Artificially engineered structures, namely metamaterials and their two-dimensional (2D) counterpart –metasurfaces, have been proven as promising platforms to realize unusual light-matter interactions. Such structures have enabled the efficient manipulation of electromagnetic waves in unprecedented ways that cannot be obtained using conventional materials and thus have triggered exciting applications such as hyperlensing, canalization of light, negative refraction, hyperbolic dispersion, cloaking, or the enhancement of the spontaneous emission rate of dipole emitters, amongst many others. Moreover, the discovery of graphene and other 2D materials, and their electrical tunability, have enabled the use of surface plasmon polaritons at terahertz and infrared frequencies in numerous nanophotonic applications.

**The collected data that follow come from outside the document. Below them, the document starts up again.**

DFT results

1. ordered MgS0.875Se0.125 [P3m1], +0.5% uniaxial strain along [1-100]: DFT-r2SCAN computed bandgap 3.23 eV
2. rutile TiO2, +3% uniaxial strain along [001]: GFN1-xTB (tight binding) computed bandgap 1.43 eV [expt.: unstrained TiO2 (rutile, P42/mnm): band gap = 3.0 eV (bulk)]
3. HgCd3S2Se2 [P3m1], +2% biaxial strain in the (0001) plane, other dimensions held: DFT-HSE06 computed bandgap 0.82 eV
4. ordered Ge0.375Si0.625 [Cmm2], +1.6% uniaxial strain along [010]: GW (G₀W₀@PBEsol) computed bandgap 0.74 eV
5. Pt3Ni3GeSi2 [I-4m2], +1.5% biaxial strain in the (001) plane, other dimensions held: DFT-PBEsol computed bandgap 0.00 eV
6. Li2TaNbO6 [C2], +1% biaxial strain in the (100) plane: DFT (LDA) computed bandgap 3.69 eV
7. ordered Mg0.2Zn0.8O [Cm]: AM05 computed bandgap 1.22 eV [expt.: Mg0.2Zn0.8O (alloy, wurtzite, P63mc): optical gap = 3.75 eV (film, 300 K, nominal composition, Mg fraction 0.1725 by EDX, Tauc plot of absorption)]
8. 2H-SnS2 [P-3m1], +1.6% biaxial strain in the (0001) plane: BLYP+D3(BJ) (remark: doubtful: it relaxed to a cell whose proportions differ from the given one's by over 8%) computed bandgap 0.43 eV [expt.: unstrained SnS2 (2H, P-3m1): band gap = 2.2 eV (indirect)]
9. MnS [P63/mmc], -3.6% uniaxial strain along [0001], other dimensions held: DFT-PBE computed bandgap 0.00 eV
10. LiLaTi2O6 [I-42m], at 6 GPa: DFT-r2SCAN computed bandgap 2.64 eV
11. SrZrPt4 [F-43m], +0.75% biaxial strain in the (110) plane: DFT-PBE computed bandgap 0.00 eV
12. CdMnTe2 [Cm], +1.5% biaxial strain in the (001) plane, other dimensions held: PBEsol0 (remark: doubtful: the step to a band edge, which was taken from another method's bands, may not hold here) computed bandgap 2.70 eV [expt.: unstrained CdMnTe2 (alloy, F-43m): band gap = 2.1 eV (293 K, optical absorption edge)]
13. MgZnGaAl3O8 [R3m]: HSE06@PBE computed bandgap 5.81 eV
14. CuPt-ordered Al0.5Ga0.5As: RPBE computed bandgap 0.70 eV
15. AuAgIn3 [C2], on the lattice of AuAgSn3: r2SCAN+rVV10 computed bandgap 0.00 eV
16. ZrGeO4 [P-4m2]: PBEsol0 computed bandgap 3.38 eV
17. Ti2MoNbRu4 [Pmmm]: DFT-PBE computed bandgap 0.00 eV
18. Sn2Ge2SSe3 [Pm]: vdW-DF-cx computed bandgap 0.61 eV
19. Zr3N4 [Fd-3m]: DFT-HSE06 computed bandgap 1.59 eV [expt.: Zr3N4 (phase not stated): band gap = 2.2 eV (approximate value)]
20. LiBaF3 [Pm-3m], +1.5% shear strain between [110] and [001]: DFT-PBEsol computed bandgap 6.57 eV [expt.: unstrained LiBaF3 (Pm-3m): optical gap = 10.08 eV (single crystal, VUV absorption edge)]
21. Mo2IrCu [Pmm2]: DFT-PBEsol computed bandgap 0.00 eV
22. Cs2BrI [P4/mmm]: GW (G₀W₀@PBE) computed bandgap 5.76 eV
23. ScTaO4 [P-4m2], on the lattice of YTaO4: DFT-r2SCAN computed bandgap 3.02 eV
24. InTe [C2/m]: PBE+D3(BJ) (remark: doubtful: the gap is so narrow that the bands may be crossed or inverted) computed bandgap 0.09 eV [expt.: InTe (I4/mcm): band gap = 0.22 eV (polycrystal, optical absorption)]
25. Ga2Al2PAs3 [P-4m2], +1% biaxial strain in the (001) plane, other dimensions held: GW (G₀W₀@PBE) computed bandgap 1.76 eV
26. zinc-blende ZnS [F-43m], -1% biaxial strain in the (111) plane: DFT-HSE06 computed bandgap 2.96 eV [expt.: unstrained ZnS (cubic, F-43m): band gap = 3.68 eV (298 K)]
27. cubic perovskite KNiF3 [Pm-3m], +3% biaxial strain in the (001) plane, other dimensions held: vdW-DF-cx computed bandgap 1.12 eV [expt.: unstrained KNiF3 (cubic perovskite, Pm-3m): band gap = 6.2 eV (approximate value)]
28. Zr2TaMoC4 [C2/m]: DFT-r2SCAN computed bandgap 0.00 eV
29. LaAlO3 [Imma], at 9 GPa: WC computed bandgap 3.70 eV [expt.: LaAlO3 (R-3c) at ambient pressure: band gap = 5.6 eV (single crystal, optical measurement)]
30. TaCo [P-6m2]: rSCAN computed bandgap 0.00 eV
31. Ti2B [Fd-3m]: DFT (LDA) computed bandgap 0.00 eV
32. InBN2 [R32], at 12 GPa: rev-vdW-DF2 computed bandgap 0.00 eV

In this thesis, I propose novel nano-optical plasmonic tweezers based on hyperbolic and nonreciprocalmetasurfaces to efficiently trap and manipulate nanoparticles in the near field with superior performance compared to the state of the art. To this purpose, I develop a rigorous theoretical framework able to compute optical forces on dipolar Rayleigh nanoparticles located near the metasurfaces. The theoretical model is based on Lorentz force within the dipole approximation combined with the scattered dyadic Green’s function of the system. Analytical expressions show that the force strength is directly proportional to the fourth power of wavenumber of the supported surface plasmons. This tells that the strength can be dramatically enhanced by the proper choice of metasurfaces that support ultra-confined surface plasmons with larger wavenumber. One potential candidate to achieve such response is the use of hyperbolic metasurface that supports surface plasmons with wavenumbers up to ~200 times larger than the ones supported in free space. My theoretical and numerical results using full wave simulations show that the use of hyperbolic metasurfaces enables unusual enhancement of the force strength (up to 3 orders of magnitude) in comparison to the one obtained above conventional isotropic media. Importantly, such response enables stable lateral trapping and efficient manipulation of nanoparticles using low-power laser beam thus reducing the photodamage threat. However, these general optical tweezers are static in the sense that their response cannot be dynamically controlled.

In this context, drift-biased nonreciprocal graphene has emerged as a promising platform to electrically tuneand manipulate the dispersion characteristic of the supported modes. I propose the use of this platform as a planar plasmonic hyperlens that provides ultra-subwavelength imaging with remarkable resolution over a broadband frequency range that cannot be obtained by other artificially engineered structure. In addition, drift-biased graphene can also readily be applied in the context of optical tweezers to provide novel responses: (i) particles can be manipulated unidirectionally independent to the direction of the incoming light, overcoming beam alignment challenges occurring in conventional optical tweezers; and (ii) the location of optical traps can efficiently be manipulated over a few microns range thanks to the electrically tunable response. In summary, I envisage that the proposed nano-optical hyperbolic and nonreciprocal plasmonic tweezers may open unprecedented venues for routing, trapping, and assembling nanoparticles and can effectively address some of the shortcomings of current techniques.